John Dix | May 20, 2013
Two experts on the recent RSA conference discusses why risk management programs don't tend to work.

What that means is a great question. And an exciting one.

Jones: I couldn't agree more with Alex's statement about this being an exciting time for those in our industry who are focused on the risk perspective. We have the opportunity to break new ground -- establish a new science, if you will. What could be more fun than that? There's still so much to figure out! 

Of course, there are significant challenges too, some of which we've talked about or alluded to here already. For example, you'd better come to the table with thick skin because people are going to be sniping at you constantly. You'll be challenging conventional "wisdom" and the status quo, and that makes you a target. You'd also better be comfortable with being proven wrong because, well, sometimes you will be. 

The upside is significant, though. The industry seems to be firmly headed toward an adoption of risk, particularly quantitative statements of risk. So if someone wants to be well-positioned for jobs and promotions in the future, and/or if you want to put your stamp on the next generation of information risk management, then this is a great time. 

And those who are concerned that maybe they don't have a strong enough math background for this stuff, rest easy. Math isn't the challenge. What you do need are critical thinking skills -- the ability to think beyond the superficial veneer of current practices. This requires a willingness to look at what the industry (and sometimes you, yourself) have been doing for years and realize it doesn't make any sense. Sometimes it's been embarrassingly wrong. Challenge, continually challenge, "best practices."

Hutton: Let me end with this: the key to success in security and risk for the foreseeable future is going to be data science. In fact, in my opinion, all the hype around "Big Data" is sorely misplaced. Let me explain. For the past 20 years we've focused on the existence of the control over the skillful operation of a series of controls. We've become a culture of "installers" and, to whit, we've built a false religion about how our controls "protect" us at the expense of really understanding how they "inform" us. 

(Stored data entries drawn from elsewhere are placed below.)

ZrSe5 [Cmcm], -2.4% uniaxial strain along [001] by optPBE-vdW (remark: doubtful) => wavenumber of the lowest-lying optical phonon at the Brillouin zone centre (negative if imaginary) -39.42 cm^-1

ordered W0.25Mo0.75N [#43]
functional: MACE-MPA-0 (machine-learned potential)
arithmetic mean of the Voigt and Reuss shear moduli: 215.0 GPa
E_Hill: 551.3 GPa
highest Γ-point phonon frequency of the simulation cell: 657.7 cm⁻¹
relative energy E_rel (reference: C2/m ordering): 1.485 meV per atom
Poisson's ratio (Hill): 0.282
speed of sound (longitudinal, polycrystalline): 8.012 km s⁻¹

Hf3Mo2CrN6 [P3m1]
functional: SevenNet-l3i5 (machine-learned potential)
remark: not the ground state
arithmetic mean of the Voigt and Reuss shear moduli: 103.2 GPa
E_Hill: 270.4 GPa
elastic constant C11: 336.2 GPa
elastic constant C12: 146.5 GPa
elastic constant C13: 158.9 GPa
elastic constant C33: 619.1 GPa

ordered Sr0.5Ca0.5O [#62]
functional: MACE-MPA-0 (machine-learned potential)
arithmetic mean of the Voigt and Reuss shear moduli: 40.17 GPa
E_Hill: 103.9 GPa
total energy with respect to the P-6m2 structure: -24.54 meV per atom
Poisson's ratio (Hill): 0.293
speed of sound (longitudinal, polycrystalline): 5.805 km s⁻¹
polycrystalline transverse sound velocity: 3.139 km s⁻¹

ordered RbCsSe1.5S1.5 [#8]
functional: PET-MAD-S 1.6 (machine-learned potential)
arithmetic mean of the Voigt and Reuss shear moduli: 8.52 GPa
E_Hill: 21.46 GPa
Poisson's ratio (Hill): 0.260
speed of sound (longitudinal, polycrystalline): 2.663 km s⁻¹
polycrystalline transverse sound velocity: 1.517 km s⁻¹
θ_D from elastic constants: 154.1 K

Cs4 Se4 Ti1 [#215]
functional: PBEsol
arithmetic mean of the Voigt and Reuss shear moduli: 6.53 GPa
E_Hill: 16.86 GPa
elastic constant C11: 25.31 GPa
elastic constant C12: 7.49 GPa
elastic constant C44: 5.29 GPa

Bi1 K1 Mg1 [#129]
functional: PBEsol+SOC
arithmetic mean of the Voigt and Reuss shear moduli: 12.69 GPa
E_Hill: 31.52 GPa
elastic constant C11: 46.67 GPa
elastic constant C12: 7.69 GPa
elastic constant C13: 11.72 GPa
elastic constant C33: 29.90 GPa

Co1 Ir2 Ni5 Si8 [#6]
functional: MACE-MPA-0 (machine-learned potential)
arithmetic mean of the Voigt and Reuss shear moduli: 75.16 GPa
E_Hill: 196.8 GPa
Poisson's ratio (Hill): 0.309
speed of sound (longitudinal, polycrystalline): 5.882 km s⁻¹
polycrystalline transverse sound velocity: 3.092 km s⁻¹
θ_D from elastic constants: 441.3 K

ordered Zr0.5Ti0.5O2 [#166]
functional: MACE-MPA-0 (machine-learned potential)
arithmetic mean of the Voigt and Reuss shear moduli: 84.28 GPa
E_Hill: 226.0 GPa
elastic constant C11: 348.9 GPa
elastic constant C12: 161.0 GPa
elastic constant C13: 207.3 GPa
elastic constant C33: 282.9 GPa
measured: Zr0.5Ti0.5O2 (alloy, Pbcn): Young's modulus 161 GPa (impulse excitation on ceramics of several porosities)

Bi1 Sb6 [#12]
functional: MACE-MPA-0 (machine-learned potential)
arithmetic mean of the Voigt and Reuss shear moduli: 13.70 GPa
E_Hill: 35.97 GPa

ordered AlP0.2As0.8 [#160]
functional: PET-OMat-S (machine-learned potential)
arithmetic mean of the Voigt and Reuss shear moduli: 40.98 GPa
E_Hill: 102.9 GPa
elastic constant C11: 131.8 GPa
elastic constant C12: 43.26 GPa
elastic constant C13: 34.58 GPa
elastic constant C33: 141.6 GPa

ZnHgS2 [P4/mmm]
functional: PET-MAD-S 1.6 (machine-learned potential)
arithmetic mean of the Voigt and Reuss shear moduli: 30.01 GPa
E_Hill: 80.39 GPa
elastic constant C11: 128.4 GPa
elastic constant C12: 54.30 GPa
elastic constant C13: 66.00 GPa
elastic constant C33: 120.1 GPa

As1 Ca1 Cd1 Cl1 [#187]
functional: PBEsol
remark: doubtful
arithmetic mean of the Voigt and Reuss shear moduli: 13.18 GPa
E_Hill: 35.80 GPa
elastic constant C11: 69.04 GPa
elastic constant C12: 53.09 GPa
elastic constant C13: 10.42 GPa
elastic constant C33: 94.34 GPa

ordered LiGa0.5Al0.5Ge [#160]
functional: SevenNet-l3i5+D3(BJ) (machine-learned potential)
arithmetic mean of the Voigt and Reuss shear moduli: 30.77 GPa
E_Hill: 80.55 GPa
elastic constant C11: 114.4 GPa
elastic constant C12: 50.12 GPa
elastic constant C13: 46.11 GPa
elastic constant C33: 119.2 GPa

purple plague (AuAl2) [#225]
functional: CHGNet 0.3.0 (machine-learned potential)
arithmetic mean of the Voigt and Reuss shear moduli: 4.81 GPa
E_Hill: 14.23 GPa
elastic constant C11: 113.2 GPa
elastic constant C12: 101.8 GPa
elastic constant C44: 4.30 GPa
Poisson's ratio (Hill): 0.477

ordered GaP0.2As0.6Sb0.2 [#160]
functional: SevenNet-l3i5 (machine-learned potential)
arithmetic mean of the Voigt and Reuss shear moduli: 28.93 GPa
E_Hill: 74.81 GPa
elastic constant C11: 103.8 GPa
elastic constant C12: 42.61 GPa
elastic constant C13: 36.17 GPa
elastic constant C33: 104.5 GPa

Ce1 La1 Sb2 Te2 [#99]
functional: PET-OMat-S (machine-learned potential)
arithmetic mean of the Voigt and Reuss shear moduli: 31.90 GPa
E_Hill: 79.38 GPa
elastic constant C11: 95.76 GPa
elastic constant C12: 48.93 GPa
elastic constant C13: 24.96 GPa
elastic constant C33: 82.82 GPa

rutile TiO2
functional: PET-MAD-S 1.6 (machine-learned potential)
arithmetic mean of the Voigt and Reuss shear moduli: 118.0 GPa
E_Hill: 299.5 GPa
elastic constant C11: 278.9 GPa
elastic constant C12: 173.9 GPa
elastic constant C13: 151.1 GPa
elastic constant C33: 477.8 GPa
measured: shear modulus 113.1 GPa (rutile), Young's modulus 284.2 GPa (rutile, polycrystal, 298 K), C11 271.4 GPa (rutile, single crystal, 298 K, adiabatic), C12 176 GPa (rutile, single crystal, 293 K), C13 146.6 GPa (rutile, single crystal), C33 484 GPa (rutile, single crystal, 293 K)

cubic perovskite CsSnF3
functional: PBEsol
arithmetic mean of the Voigt and Reuss shear moduli: 17.84 GPa
E_Hill: 47.63 GPa
elastic constant C11: 90.90 GPa
elastic constant C12: 26.54 GPa
elastic constant C44: 11.76 GPa
Poisson's ratio (Hill): 0.335

Cd4 O4 P1 Y1 [#123]
functional: SevenNet-l3i5 (machine-learned potential)
arithmetic mean of the Voigt and Reuss shear moduli: 29.88 GPa
E_Hill: 81.05 GPa
elastic constant C11: 160.3 GPa
elastic constant C12: 80.68 GPa
elastic constant C13: 58.67 GPa
elastic constant C33: 136.2 GPa

zinc-blende ZnS [#216]
functional: LDA
arithmetic mean of the Voigt and Reuss shear moduli: 37.43 GPa
E_Hill: 98.14 GPa
elastic constant C11: 116.7 GPa
elastic constant C12: 71.44 GPa
elastic constant C44: 52.43 GPa
measured: shear modulus 33 GPa (cubic, polycrystal, 293 K, isotropic average from single-crystal data), Young's modulus 75 GPa (zincblende), C11 98.1 GPa (zinc blende), C12 64.4 GPa (zincblende), C44 43.6 GPa (sphalerite, single crystal, 298 K)

Ge1 Si11 [#8]
functional: Tersoff (force field)
arithmetic mean of the Voigt and Reuss shear moduli: 52.76 GPa
E_Hill: 133.7 GPa
Poisson's ratio (Hill): 0.267
hardness (Vickers, empirical estimate): 7.967 GPa
speed of sound (longitudinal, polycrystalline): 7.979 km s⁻¹
polycrystalline transverse sound velocity: 4.496 km s⁻¹

diamond-cubic Ge [Fd-3m]
functional: PET-OMAD-S (machine-learned potential)
arithmetic mean of the Voigt and Reuss shear moduli: 39.38 GPa
E_Hill: 98.08 GPa
elastic constant C11: 102.0 GPa
elastic constant C12: 45.31 GPa
elastic constant C44: 49.06 GPa
Poisson's ratio (Hill): 0.245
measured: shear modulus 54.5 GPa (isotropic aggregate from single-crystal elastic data), Young's modulus 128 GPa, C11 128.5 GPa, C12 48.3 GPa (diamond, 300 K), C44 67.1 GPa (at room temperature, by ultrasonic waves, on a single crystal), Poisson's ratio 0.278 (close to -s12/s11, cube-axis value)

TaMoRuCo [Pmmm]
functional: PET-OMat-S (machine-learned potential)
arithmetic mean of the Voigt and Reuss shear moduli: 71.46 GPa
E_Hill: 195.0 GPa
Poisson's ratio (Hill): 0.365
speed of sound (longitudinal, polycrystalline): 5.177 km s⁻¹
polycrystalline transverse sound velocity: 2.390 km s⁻¹
θ_D from elastic constants: 328.7 K

Sb3 Sc1 Se3 Te3 [#160]
functional: PET-OMat-S+D3(BJ) (machine-learned potential)
arithmetic mean of the Voigt and Reuss shear moduli: 21.64 GPa
E_Hill: 54.85 GPa

Ba3 Hf1 O9 Zr2 [#65]
functional: MACE-MPA-0 (machine-learned potential)
arithmetic mean of the Voigt and Reuss shear moduli: 89.03 GPa
E_Hill: 223.6 GPa

TiW2NbSi4 [Pmm2]
functional: SevenNet-l3i5 (machine-learned potential)
arithmetic mean of the Voigt and Reuss shear moduli: 55.37 GPa
E_Hill: 148.4 GPa
Poisson's ratio (Hill): 0.340
speed of sound (longitudinal, polycrystalline): 5.158 km s⁻¹
polycrystalline transverse sound velocity: 2.540 km s⁻¹
θ_D from elastic constants: 344.2 K

As1 Ga1 In1 N1 [#6]
functional: MACE-MPA-0 (machine-learned potential)
arithmetic mean of the Voigt and Reuss shear moduli: 27.77 GPa
E_Hill: 74.21 GPa
Poisson's ratio (Hill): 0.336
hardness (Vickers, empirical estimate): 4.193 GPa
speed of sound (longitudinal, polycrystalline): 4.391 km s⁻¹
polycrystalline transverse sound velocity: 2.182 km s⁻¹

zinc-blende GaSb
functional: PBEsol
arithmetic mean of the Voigt and Reuss shear moduli: 30.50 GPa
E_Hill: 76.20 GPa
elastic constant C11: 79.64 GPa
elastic constant C12: 36.14 GPa
elastic constant C44: 38.25 GPa
Poisson's ratio (Hill): 0.249
measured: shear modulus 35.4 GPa (zincblende, isotropic polycrystal average), Young's modulus 88 GPa (zincblende, isotropic polycrystal average), C11 88.42 GPa (zincblende, 298 K), C12 40.3 GPa (cubic), C44 43.16 GPa (298 K, ultrasonic wave velocities), Poisson's ratio 0.3 (sphalerite)

Fe6ZnGa [P2/m]
functional: MACE-MPA-0 (machine-learned potential)
arithmetic mean of the Voigt and Reuss shear moduli: 61.27 GPa
E_Hill: 162.2 GPa
Poisson's ratio (Hill): 0.324
speed of sound (longitudinal, polycrystalline): 5.479 km s⁻¹
polycrystalline transverse sound velocity: 2.796 km s⁻¹
θ_D from elastic constants: 402.4 K

Co2 Fe1 Ni4 Pt1 [#99]
functional: EAM (force field)
arithmetic mean of the Voigt and Reuss shear moduli: 64.23 GPa
E_Hill: 172.4 GPa
elastic constant C11: 231.0 GPa
elastic constant C12: 155.2 GPa
elastic constant C13: 164.4 GPa
elastic constant C33: 209.4 GPa

C1 Ge2 Si3 [#156]
functional: PET-OMat-S (machine-learned potential)
arithmetic mean of the Voigt and Reuss shear moduli: 52.89 GPa
E_Hill: 132.3 GPa
elastic constant C11: 146.0 GPa
elastic constant C12: 52.61 GPa
elastic constant C13: 48.17 GPa
elastic constant C33: 217.2 GPa

C1 N1 Nb1 Ta1 [#25]
functional: SevenNet-0 (machine-learned potential)
arithmetic mean of the Voigt and Reuss shear moduli: 124.8 GPa
E_Hill: 326.4 GPa
Poisson's ratio (Hill): 0.307
speed of sound (longitudinal, polycrystalline): 6.424 km s⁻¹
polycrystalline transverse sound velocity: 3.387 km s⁻¹
θ_D from elastic constants: 500.3 K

It's worth noting that our approach to the concept of compliance feeds this culture, our approach to creating standards feeds this culture, our approach to audit feeds this culture... we have multiple perverse incentives that cause us to not focus on that which has demonstrably been shown to secure (skilfull operations). The good news is that one thing that can change this culture is a move towards data centric or evidence-based risk management approach.